Goal of the exercise:
Using the transcript on self-doubt, answer the following in brief.
1. What is the title of the book written by Joseph Nguyen?
2. What lies between our thoughts and our thinking, according to the speaker?
3. What should the feelings being real not dictate?

Source extract:
Segment Open

Let’s take that same syntax and say it feels painful because it is painful, not because I’m not good enough. It feels painful because it is painful, not because I’m not good enough. We can acknowledge that self-doubt imposter syndrome, it’s no fun. And acknowledging it also validates it, so we don’t feel like we’re the weird one walking in the room. We’re the one, the only person possibly who could be suffering this. We tell ourselves this ridiculous stuff and we spiral, just absolutely spiral, and we just want to avoid that.
Now, those feelings, as we pointed out, might actually serve us. Remember that evolutionary data the researchers found? Maybe this was there to keep us alive. Maybe this is there to keep us in our social groups back when being a part of the tribe was a way to survive. So, we can just say, “Thank you, self-doubt. I hear you, I know you’re trying to do a good job, but I don’t need you today.”
One of my friends is the author, Joseph Nguyen, and he wrote a book called Don’t Believe Everything You Think. And he kind of blew up on TikTok just reading the book. He’s the most humble, smart guy. I just, I love him to death. He says, our thoughts, in this case, our thoughts or feelings, are just an observation of fact. It’s pretty cold in this room. It’s pretty hot in this room. Man, this is a big audience come to see me. That’s the thought.
Our thinking – Don’t Believe Everything You Think is the title of his book – is our judgment about those thoughts. So, we observe something in the world and that shows up in our thoughts. And we follow it with our thinking, “How do we feel about that?” Man, there’s a lot of people in this room. If we go from that fact to the thinking or the feeling of, “Why are they here to see me?” we’re kind of going down the wrong path
So, acknowledge that there is this gap between our thoughts and our thinking. And that’s the space where we can start taking control. The thoughts, the observations, that’s scary, that’s a big audience, all real, we validate it, might even be serving us, but then we can step past the, “We’re not good enough. They’ll find out soon enough that I’m not good enough,” whatever that negative dialogue is in your head, and move on.
So, first step, validate it. It’s literally painful. It’s real. We’re not alone. Everyone does it. In fact, those feelings may be serving us, but the feelings being real should not dictate our response to them.

Segment Closed

Material supplied:

Segment Open

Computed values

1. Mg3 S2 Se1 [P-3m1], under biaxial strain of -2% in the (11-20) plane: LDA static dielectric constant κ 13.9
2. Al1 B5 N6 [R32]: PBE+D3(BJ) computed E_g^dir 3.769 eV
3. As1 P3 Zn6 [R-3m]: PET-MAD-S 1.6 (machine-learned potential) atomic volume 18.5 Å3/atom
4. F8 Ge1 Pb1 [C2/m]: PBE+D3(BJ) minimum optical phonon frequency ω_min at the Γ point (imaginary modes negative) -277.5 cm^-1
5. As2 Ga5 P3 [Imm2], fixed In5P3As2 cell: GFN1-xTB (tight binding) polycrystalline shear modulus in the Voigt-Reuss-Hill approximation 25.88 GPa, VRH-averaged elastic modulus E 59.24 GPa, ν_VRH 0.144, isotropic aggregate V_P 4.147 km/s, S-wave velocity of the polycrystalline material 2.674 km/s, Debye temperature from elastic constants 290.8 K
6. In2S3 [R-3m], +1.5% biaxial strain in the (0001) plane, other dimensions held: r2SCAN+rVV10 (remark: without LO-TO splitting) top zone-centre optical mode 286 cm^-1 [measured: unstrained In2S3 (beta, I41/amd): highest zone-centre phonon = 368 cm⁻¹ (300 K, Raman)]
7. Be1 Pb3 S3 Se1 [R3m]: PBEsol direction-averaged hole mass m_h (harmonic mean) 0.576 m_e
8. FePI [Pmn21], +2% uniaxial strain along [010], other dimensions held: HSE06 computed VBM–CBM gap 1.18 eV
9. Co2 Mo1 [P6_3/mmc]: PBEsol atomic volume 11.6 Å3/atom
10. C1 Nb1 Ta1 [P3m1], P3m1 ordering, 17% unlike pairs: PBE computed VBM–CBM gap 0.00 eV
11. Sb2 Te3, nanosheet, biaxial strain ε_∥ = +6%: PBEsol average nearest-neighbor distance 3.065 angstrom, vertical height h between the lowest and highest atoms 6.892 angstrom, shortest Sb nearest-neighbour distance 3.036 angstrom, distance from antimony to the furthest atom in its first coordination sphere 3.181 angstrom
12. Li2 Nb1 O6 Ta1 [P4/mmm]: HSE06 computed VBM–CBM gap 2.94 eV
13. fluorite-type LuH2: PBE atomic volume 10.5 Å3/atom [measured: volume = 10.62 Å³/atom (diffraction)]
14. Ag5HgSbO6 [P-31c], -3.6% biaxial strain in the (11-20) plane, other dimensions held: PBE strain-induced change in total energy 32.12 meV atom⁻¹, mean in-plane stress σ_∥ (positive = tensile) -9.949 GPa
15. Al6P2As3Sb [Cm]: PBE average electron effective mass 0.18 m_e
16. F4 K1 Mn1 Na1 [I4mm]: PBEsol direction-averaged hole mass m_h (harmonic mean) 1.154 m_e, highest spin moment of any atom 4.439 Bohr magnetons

Segment Closed
Segment Open

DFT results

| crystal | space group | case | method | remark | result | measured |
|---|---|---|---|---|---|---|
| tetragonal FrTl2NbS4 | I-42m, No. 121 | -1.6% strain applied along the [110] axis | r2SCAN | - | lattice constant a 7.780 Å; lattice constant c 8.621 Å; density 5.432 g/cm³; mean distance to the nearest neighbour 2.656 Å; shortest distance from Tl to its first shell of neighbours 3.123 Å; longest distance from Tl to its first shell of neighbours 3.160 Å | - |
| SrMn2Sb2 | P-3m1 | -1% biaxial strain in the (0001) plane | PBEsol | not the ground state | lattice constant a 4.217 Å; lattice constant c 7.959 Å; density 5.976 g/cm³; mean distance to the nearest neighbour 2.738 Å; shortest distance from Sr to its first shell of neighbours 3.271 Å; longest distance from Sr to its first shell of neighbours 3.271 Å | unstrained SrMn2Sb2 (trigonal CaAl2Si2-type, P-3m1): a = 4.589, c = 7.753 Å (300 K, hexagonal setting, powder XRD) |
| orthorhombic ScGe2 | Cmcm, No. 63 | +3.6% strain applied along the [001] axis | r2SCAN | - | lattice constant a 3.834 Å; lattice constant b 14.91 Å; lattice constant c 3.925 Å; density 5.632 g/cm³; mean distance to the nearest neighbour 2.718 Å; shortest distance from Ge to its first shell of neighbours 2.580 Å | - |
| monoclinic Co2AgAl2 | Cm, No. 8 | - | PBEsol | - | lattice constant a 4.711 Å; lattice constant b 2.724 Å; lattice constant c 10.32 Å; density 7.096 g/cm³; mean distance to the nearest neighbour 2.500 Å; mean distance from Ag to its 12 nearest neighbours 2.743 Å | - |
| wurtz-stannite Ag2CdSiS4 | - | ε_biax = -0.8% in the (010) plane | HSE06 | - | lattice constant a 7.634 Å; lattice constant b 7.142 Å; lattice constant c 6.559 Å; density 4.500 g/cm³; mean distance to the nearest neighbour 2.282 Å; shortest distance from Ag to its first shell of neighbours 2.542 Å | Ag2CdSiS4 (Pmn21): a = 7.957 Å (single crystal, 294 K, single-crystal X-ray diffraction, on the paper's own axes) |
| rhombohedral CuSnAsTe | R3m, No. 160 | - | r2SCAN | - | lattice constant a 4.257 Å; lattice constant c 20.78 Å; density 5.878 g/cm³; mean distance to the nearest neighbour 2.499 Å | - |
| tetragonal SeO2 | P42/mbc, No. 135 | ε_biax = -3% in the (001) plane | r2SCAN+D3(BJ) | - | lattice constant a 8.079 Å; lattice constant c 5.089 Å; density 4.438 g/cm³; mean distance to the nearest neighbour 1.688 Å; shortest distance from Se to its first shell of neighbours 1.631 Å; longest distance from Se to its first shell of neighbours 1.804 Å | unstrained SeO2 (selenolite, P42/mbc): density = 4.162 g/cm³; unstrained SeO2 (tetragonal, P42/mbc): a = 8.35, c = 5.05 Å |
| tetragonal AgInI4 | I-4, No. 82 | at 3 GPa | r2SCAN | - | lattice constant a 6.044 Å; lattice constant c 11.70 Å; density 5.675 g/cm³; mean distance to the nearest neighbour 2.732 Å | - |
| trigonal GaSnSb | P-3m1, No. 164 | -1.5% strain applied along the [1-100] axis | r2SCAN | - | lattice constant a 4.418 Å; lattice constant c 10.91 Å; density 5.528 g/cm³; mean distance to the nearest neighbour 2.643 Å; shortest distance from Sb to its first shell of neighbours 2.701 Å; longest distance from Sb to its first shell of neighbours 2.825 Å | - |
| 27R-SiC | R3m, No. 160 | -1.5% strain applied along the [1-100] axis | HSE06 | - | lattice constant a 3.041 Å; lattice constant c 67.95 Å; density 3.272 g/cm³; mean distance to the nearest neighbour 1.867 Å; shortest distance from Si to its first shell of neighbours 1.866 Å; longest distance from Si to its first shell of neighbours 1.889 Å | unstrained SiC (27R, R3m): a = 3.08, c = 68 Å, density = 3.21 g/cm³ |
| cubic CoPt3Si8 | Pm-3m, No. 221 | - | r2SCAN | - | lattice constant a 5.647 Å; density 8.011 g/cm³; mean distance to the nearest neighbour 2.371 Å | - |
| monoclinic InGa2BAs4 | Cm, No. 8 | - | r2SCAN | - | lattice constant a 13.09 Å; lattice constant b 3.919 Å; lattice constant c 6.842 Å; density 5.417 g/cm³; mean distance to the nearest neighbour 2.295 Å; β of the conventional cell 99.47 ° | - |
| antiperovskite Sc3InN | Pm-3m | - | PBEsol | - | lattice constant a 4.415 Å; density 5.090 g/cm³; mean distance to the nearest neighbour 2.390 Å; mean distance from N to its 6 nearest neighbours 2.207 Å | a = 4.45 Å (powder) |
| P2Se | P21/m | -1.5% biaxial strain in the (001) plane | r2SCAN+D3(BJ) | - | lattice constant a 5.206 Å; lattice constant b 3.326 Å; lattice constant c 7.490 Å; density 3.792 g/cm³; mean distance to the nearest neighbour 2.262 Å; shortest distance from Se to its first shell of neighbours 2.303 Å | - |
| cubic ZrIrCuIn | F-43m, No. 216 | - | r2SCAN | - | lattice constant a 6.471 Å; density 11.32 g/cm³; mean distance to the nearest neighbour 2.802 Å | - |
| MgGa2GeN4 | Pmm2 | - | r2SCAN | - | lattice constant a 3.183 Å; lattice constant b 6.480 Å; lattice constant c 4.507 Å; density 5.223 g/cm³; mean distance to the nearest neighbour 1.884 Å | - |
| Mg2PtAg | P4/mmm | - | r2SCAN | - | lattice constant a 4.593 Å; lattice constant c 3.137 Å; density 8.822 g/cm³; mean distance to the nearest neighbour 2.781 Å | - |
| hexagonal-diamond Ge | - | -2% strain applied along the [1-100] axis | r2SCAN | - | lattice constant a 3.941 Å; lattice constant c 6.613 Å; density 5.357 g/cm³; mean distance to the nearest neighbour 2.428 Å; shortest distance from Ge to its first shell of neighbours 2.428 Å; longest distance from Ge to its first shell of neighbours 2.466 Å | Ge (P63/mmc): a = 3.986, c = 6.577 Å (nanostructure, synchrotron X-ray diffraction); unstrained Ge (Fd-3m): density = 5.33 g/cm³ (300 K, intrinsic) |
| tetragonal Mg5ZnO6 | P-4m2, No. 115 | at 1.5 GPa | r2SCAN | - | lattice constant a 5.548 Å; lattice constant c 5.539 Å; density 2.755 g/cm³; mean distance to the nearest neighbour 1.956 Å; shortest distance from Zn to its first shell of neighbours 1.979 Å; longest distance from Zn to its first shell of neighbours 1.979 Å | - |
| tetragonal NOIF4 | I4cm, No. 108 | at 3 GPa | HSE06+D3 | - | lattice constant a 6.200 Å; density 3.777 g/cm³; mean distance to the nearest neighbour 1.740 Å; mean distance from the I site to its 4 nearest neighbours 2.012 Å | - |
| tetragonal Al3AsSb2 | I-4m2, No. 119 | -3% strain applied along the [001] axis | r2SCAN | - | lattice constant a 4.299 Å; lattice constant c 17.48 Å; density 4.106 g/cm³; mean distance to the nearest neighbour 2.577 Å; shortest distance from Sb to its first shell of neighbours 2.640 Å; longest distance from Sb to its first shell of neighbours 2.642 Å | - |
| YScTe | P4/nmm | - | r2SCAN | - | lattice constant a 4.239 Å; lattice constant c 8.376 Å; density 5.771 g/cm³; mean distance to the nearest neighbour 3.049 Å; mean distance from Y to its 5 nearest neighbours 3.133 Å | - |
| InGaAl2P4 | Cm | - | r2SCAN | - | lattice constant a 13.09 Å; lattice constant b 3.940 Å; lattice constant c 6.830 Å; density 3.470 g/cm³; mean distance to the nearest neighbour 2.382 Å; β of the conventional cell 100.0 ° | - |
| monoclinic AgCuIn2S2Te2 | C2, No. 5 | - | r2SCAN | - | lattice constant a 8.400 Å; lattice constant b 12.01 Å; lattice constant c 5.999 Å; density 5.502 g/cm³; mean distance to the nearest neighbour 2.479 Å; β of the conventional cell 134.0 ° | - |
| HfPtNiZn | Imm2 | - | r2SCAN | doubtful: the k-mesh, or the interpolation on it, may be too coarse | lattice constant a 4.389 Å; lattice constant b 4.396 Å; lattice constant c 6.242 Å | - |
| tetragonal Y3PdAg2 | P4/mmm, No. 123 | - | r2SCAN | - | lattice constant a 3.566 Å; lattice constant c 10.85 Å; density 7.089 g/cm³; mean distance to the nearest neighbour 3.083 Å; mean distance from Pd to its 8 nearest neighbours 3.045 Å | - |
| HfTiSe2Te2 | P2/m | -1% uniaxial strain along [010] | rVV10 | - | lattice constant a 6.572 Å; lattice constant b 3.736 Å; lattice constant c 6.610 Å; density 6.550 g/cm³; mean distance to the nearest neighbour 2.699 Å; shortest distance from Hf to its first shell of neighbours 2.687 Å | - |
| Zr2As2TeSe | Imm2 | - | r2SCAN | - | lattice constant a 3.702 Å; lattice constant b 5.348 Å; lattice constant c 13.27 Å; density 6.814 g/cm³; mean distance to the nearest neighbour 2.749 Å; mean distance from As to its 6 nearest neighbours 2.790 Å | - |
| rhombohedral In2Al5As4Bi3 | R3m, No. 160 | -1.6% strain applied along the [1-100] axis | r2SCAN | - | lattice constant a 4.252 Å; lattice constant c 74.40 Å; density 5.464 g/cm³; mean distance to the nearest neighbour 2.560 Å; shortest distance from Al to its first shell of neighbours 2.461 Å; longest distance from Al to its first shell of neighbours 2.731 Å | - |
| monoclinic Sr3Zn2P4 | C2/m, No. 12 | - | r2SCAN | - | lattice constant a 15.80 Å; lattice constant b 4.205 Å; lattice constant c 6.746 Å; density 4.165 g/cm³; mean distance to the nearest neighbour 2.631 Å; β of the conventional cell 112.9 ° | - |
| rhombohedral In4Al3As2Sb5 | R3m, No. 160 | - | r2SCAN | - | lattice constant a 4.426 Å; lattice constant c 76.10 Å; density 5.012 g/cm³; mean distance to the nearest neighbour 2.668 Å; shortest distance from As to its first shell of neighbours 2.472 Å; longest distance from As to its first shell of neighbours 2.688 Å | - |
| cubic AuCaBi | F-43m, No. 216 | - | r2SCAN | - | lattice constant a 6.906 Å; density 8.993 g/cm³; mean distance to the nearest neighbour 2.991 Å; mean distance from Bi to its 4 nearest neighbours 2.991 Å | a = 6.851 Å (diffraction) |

Segment Closed

Output below:
1. Don't Believe Everything You Think
2. A gap, the space where we can start taking control
3. Our response to them